Positive Body Language
If you want to work toward utilizing body language to improve your communication, you should know how to make the most of positive body language.
There is a way for you to positively portray yourself by merely using the right type of body language. You may be wondering how on earth you can portray positive energy with the use of your body, but the answer is actually quite simple.
By opening up your body, using space wisely, and giving the right facial expressions, you can exude a more positive energy. Positive body language may be something you’ve never actively noticed before, but that doesn’t mean it hasn’t had an influence on your behavior before.
The SOFTEN Technique
One way you can work on displaying more positive body language is by utilizing the SOFTEN technique. This technique can remind you to be more positive and friendly to others as you speak to them. It can be so easy to forget about your mannerisms and facial expressions, which may make you appear in a way you never intended. When you find yourself forgetting how to express yourself nonverbally, you should consider the SOFTEN technique, which stands for the following:
- Smile: A simple smile can go a long way when you’re trying to make a good impression. When you smile at someone as you talk to them, it makes you appear friendlier and softer.

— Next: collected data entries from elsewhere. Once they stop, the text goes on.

- HgRb2S2 (#55): r2SCAN+rVV10 D_calc 4.53 g/cc, decomposition energy (negative if stable) -55 meV/atom, cohesive energy per atom 2.72 eV atom⁻¹
- Li2HgSnTe4 (I-42m): r2SCAN+rVV10 D_calc 5.43 g/cc, decomposition energy (negative if stable) 7 meV/atom, cohesive energy per atom 2.73 eV atom⁻¹
- Th4PdZn (I422): DFT-r2SCAN D_calc 11.44 g/cc, decomposition energy (negative if stable) 6 meV/atom, cohesive energy per atom 5.22 eV atom⁻¹, density of states at the Fermi level 1.15 per eV per atom
- Ni2PdSi (#140): DFT-PBE D_calc 8.56 g/cc, decomposition energy (negative if stable) 71 meV/atom, cohesive energy per atom 4.88 eV atom⁻¹, density of states at the Fermi level 0.28 per eV per atom
- ordered Cs0.5Rb0.5PbF3 (#26): DFT-r2SCAN D_calc 5.81 g/cc, cohesive energy per atom 3.93 eV atom⁻¹
- Al2B3NO6 (#186): DFT-r2SCAN D_calc 3.23 g/cc, decomposition energy (negative if stable) 145 meV/atom, cohesive energy per atom 6.51 eV atom⁻¹
- NaGaO2 (R-3m): DFT-r2SCAN D_calc 5.04 g/cc [experimental value: NaGaO2 (β-NaFeO2 type, Pna21): density 3.91 g/cm³]
- IrPdSc2 (#225): DFT-r2SCAN D_calc 9.41 g/cc, decomposition energy (negative if stable) -17 meV/atom, cohesive energy per atom 5.86 eV atom⁻¹, density of states at the Fermi level 0.47 per eV per atom
- I6Ra2Sr (#139): r2SCAN+rVV10 D_calc 5.08 g/cc, decomposition energy (negative if stable) 53 meV/atom, cohesive energy per atom 3.53 eV atom⁻¹
- Ga2SeTe2 (#9): r2SCAN+rVV10 D_calc 5.36 g/cc, decomposition energy (negative if stable) 9 meV/atom, cohesive energy per atom 3.24 eV atom⁻¹
- Br2InTl (#59): optB86b-vdW D_calc 6.08 g/cc, decomposition energy (negative if stable) 8 meV/atom
- Ba2Cs2SnTe (#26), no spin: DFT-r2SCAN D_calc 4.34 g/cc, cohesive energy per atom 2.75 eV atom⁻¹
- HfSZr (#164): DFT-r2SCAN D_calc 8.39 g/cc, cohesive energy per atom 6.20 eV atom⁻¹, density of states at the Fermi level 0.356 per eV per atom
- CrSBr (chromium sulfur bromide) (#131): DFT-r2SCAN D_calc 4.18 g/cc, decomposition energy (negative if stable) 35 meV/atom, cohesive energy per atom 3.63 eV atom⁻¹ [experimental value: CrSBr (Pmmn): density 4.099 g/cm³ (single crystal, 294 K, X-ray density, single-crystal X-ray diffraction)]
- Zr2HS3Br3 (Cm): r2SCAN+rVV10 D_calc 3.84 g/cc, decomposition energy (negative if stable) 11 meV/atom, cohesive energy per atom 4.53 eV atom⁻¹
- ordered PbI0.5BrCl0.5 (#31): r2SCAN+rVV10 D_calc 6.66 g/cc, decomposition energy (negative if stable) 12 meV/atom, cohesive energy per atom 3.06 eV atom⁻¹
- Ba2Na2OPo2 (#139): r2SCAN+rVV10 D_calc 5.75 g/cc, decomposition energy (negative if stable) 29 meV/atom, cohesive energy per atom 3.81 eV atom⁻¹
- MoSe4Ta (#6): r2SCAN+rVV10 D_calc 7.72 g/cc, decomposition energy (negative if stable) 13 meV/atom, cohesive energy per atom 5.03 eV atom⁻¹, density of states at the Fermi level 0.45 per eV per atom
- BaHf2O5 (#65): DFT-r2SCAN D_calc 8.46 g/cc, decomposition energy (negative if stable) 100 meV/atom, cohesive energy per atom 7.23 eV atom⁻¹
- Hg2MoO4·H2O (#2): r2SCAN+D4 D_calc 6.62 g/cc
- antiperovskite OSnSr3: DFT-r2SCAN D_calc 4.84 g/cc, decomposition energy (negative if stable) -55 meV/atom, cohesive energy per atom 3.98 eV atom⁻¹, density of states at the Fermi level 0.00 per eV per atom [experimental value: density 4.78 g/cm³ (perovskite type)]
- Hg2InSe3I (P1): r2SCAN+rVV10 D_calc 6.79 g/cc, decomposition energy (negative if stable) 25 meV/atom, cohesive energy per atom 2.38 eV atom⁻¹
- YZnSi (P-6m2): DFT-r2SCAN D_calc 5.15 g/cc, decomposition energy (negative if stable) -44 meV/atom, cohesive energy per atom 4.14 eV atom⁻¹, density of states at the Fermi level 0.39 per eV per atom
- La4Ga3 (I-43d): DFT-r2SCAN D_calc 6.14 g/cc, decomposition energy (negative if stable) 78 meV/atom, cohesive energy per atom 4.00 eV atom⁻¹, density of states at the Fermi level 0.86 per eV per atom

Calculated properties

rev-vdW-DF2 with spin-orbit coupling gives a stack of α-In2Se3-type In2S3 (fourfold side up), α-In2Se3-type In2S3 (fourfold side down) and α-In2Se3-type In2S3 (fourfold side down) (bottom to top) in AcBbA BcCaB CaAbC stacking (stacking written from the bottom layer up, anion sites capitalized) (remark: not checked against measurements; rough, as the gap is nearly or fully closed; a negative gap means that bands overlap) a calculated band gap of 0.0 eV.
HSE06 on r2SCAN+rVV10 geometries gives antipolar orthorhombic (Pbca) Hf0.5Zr0.5O2 with Nb on 12.5% of the cation sites and N on 6.25% of the anion sites (stress-free, one quasi-random Hf14Zr14Nb4O60N4 cell) (remark: not checked against measurements) a calculated band gap (counting any defect levels) of 3.7 eV.
LDA gives La-doped monoclinic HfO2 (P21/c) with La on 6.25% of cation sites and charge-compensating vacancies on 1.56% of O sites (epitaxially strained to the (001) plane of the polar phase at +3% biaxial strain, in its own lowest-energy orientation, single Hf30La2O63 SQS) (remark: not checked against measurements) a calculated band gap (counting any defect levels) of 3.5 eV.
r2SCAN gives cubic rock salt AlN:O (O on 6.25% of anion sites) with compensating cation vacancies on 2.08% of cation sites (fully relaxed Al47N45O3 supercell) (remark: the same calculation in HSE06 missed its lab check) a calculated band gap (counting any defect levels) of 5.5 eV.
LDA gives Pca2₁ ZrO2 with 6.25% Tb on cation sites, compensated by vacancies on 1.56% of O sites (zero external stress, random alloy modelled by one Zr30Tb2O63 SQS) (remark: not checked against measurements; 4f levels left out) a calculated band gap (counting any defect levels) of 3.5 eV.
PBEsol predicts that wurtzite Al0.75Sc0.25N in which Mg replaces 12.5% of the cations and 4.17% of the N sites are left vacant for charge compensation (zero external stress, random alloy modelled by one Al30Sc12Mg6N46 SQS) (remark: the same calculation in HSE06 missed its lab check) has a calculated band gap (counting any defect levels) of 1.4 eV.
LDA gives a zb-Al0.67Sc0.33N supercell whose cation sublattice is 4.17% beryllium and whose anion sublattice is 4.17% oxygen (zero external stress, random alloy modelled by one Al30Sc16Be2N46O2 SQS) (remark: the same calculation in HSE06 missed its lab check) a calculated band gap (counting any defect levels) of 2.8 eV.
HSE06 on r2SCAN+rVV10 geometries predicts that Hf0.5Zr0.5O2 in the tetragonal P42/nmc structure with Mg replacing 3.12% of the cations, charge-balanced by vacancies on 1.56% of the O sites (epitaxially strained to the (111) plane of the polar phase at +3% biaxial strain, in its own lowest-energy orientation, single Zr16Hf15MgO63 SQS) (remark: not checked against measurements; the tetragonal cell is distorted, and is tetragonal only on average) has a calculated band gap (counting any defect levels) of 5.6 eV.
First-principles data

r2SCAN run on K4P2S6·4H2O (P21/c) finished: occupation n_3p per K atom = 6.0, K 3p-band center vs. VBM (occupied states) = -12.68 eV, occupation n_1s per H atom = 0.4, H 1s-band center vs. VBM (occupied states) = -7.74 eV, occupation n_3p per P atom = 2.2, P 3p-band center vs. VBM (occupied states) = -4.61 eV
r2SCAN run on ordered Ba0.125Sr0.75Ca0.125 (C2/m) finished: occupation n_5p per Ba atom = 6.0, centroid of the occupied Ba 5p PDOS (E_F = 0) = -14.69 eV
r2SCAN run on UNi4Sn (F-43m) finished: occupation n_6d per U atom = 3.4, centroid of the occupied U 6d PDOS (E_F = 0) = -3.66 eV, occupation n_5f per U atom = 3.0, centroid of the occupied U 5f PDOS (E_F = 0) = -1.12 eV, occupation n_3d per Ni atom = 8.8, centroid of the occupied Ni 3d PDOS (E_F = 0) = -2.08 eV
r2SCAN run on MgAu4Zn2Ga (R-3m) finished: occupation n_4p per Ga atom = 2.8, centroid of the occupied Ga 4p PDOS (E_F = 0) = -4.40 eV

DFT results

Rb3Ca2Br6F (space group I4/mmm) by r2SCAN+rVV10 → enthalpy of formation -2.4 eV atom⁻¹
Na2TlNbS4 (space group Fmm2) by r2SCAN+rVV10 → enthalpy of formation -1.1 eV atom⁻¹
Cu2ScF8 (space group C2/m) by r²SCAN → enthalpy of formation -2.6 eV atom⁻¹
CsMn(CN)3 (space group Fm-3m) by r²SCAN → enthalpy of formation -0.2 eV atom⁻¹
Mn2HfS4 (space group P4122) by r²SCAN → enthalpy of formation -1.4 eV atom⁻¹
Zr12InSn3 (space group P4/mmm) by r²SCAN → enthalpy of formation -0.4 eV atom⁻¹
K2LiCdF6 (space group Fm-3m) by r²SCAN → enthalpy of formation -2.6 eV atom⁻¹
HfZr3Ti (space group Cmcm) by r²SCAN → enthalpy of formation 0.1 eV atom⁻¹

- Open posture: You should then consider what your posture is like at that moment. Are you slouched and closed off? If you notice that you are, you should work on opening your posture so that you can appear more welcoming.
- Forward lean: If you’re trying to get closer to the person you’re speaking to, don’t be afraid to get close to them. By appropriately leaning forward, it shows you’re more engaged in the conversation. When using this body language, ensure the other person is comfortable and happy; you don’t want to invade someone else’s personal space.
- Touch: Using touch effectively within your conversation to emphasize your point can be quite effective, e.g., giving them a tap on the shoulder, hugging them, or giving them a pat on the back. As with leaning forward, you need to be able to know when it’s appropriate to touch the person you’re talking to. If they are uncomfortable with being touched, avoid doing it.
- Eye contact: Eye contact is a valuable way to show someone you’re present in the moment. When we give eye contact to the people we’re speaking to, it shows that we’re focused on them and the conversation at hand. Different forms of eye contact can also communicate different things to people. For example, you may give a flirty glance to your crush that you want to have a date with.
- Nod: You’re in a conversation with someone, you’re listening to every word they’re saying, and you want to find a way to show them that you’re attentively listening to them. A great way to show that you’re engaged and focused on what someone has to say is by nodding your head as they speak. Using nods can also signify other forms of communication that are often positive, such as greeting and agreeing.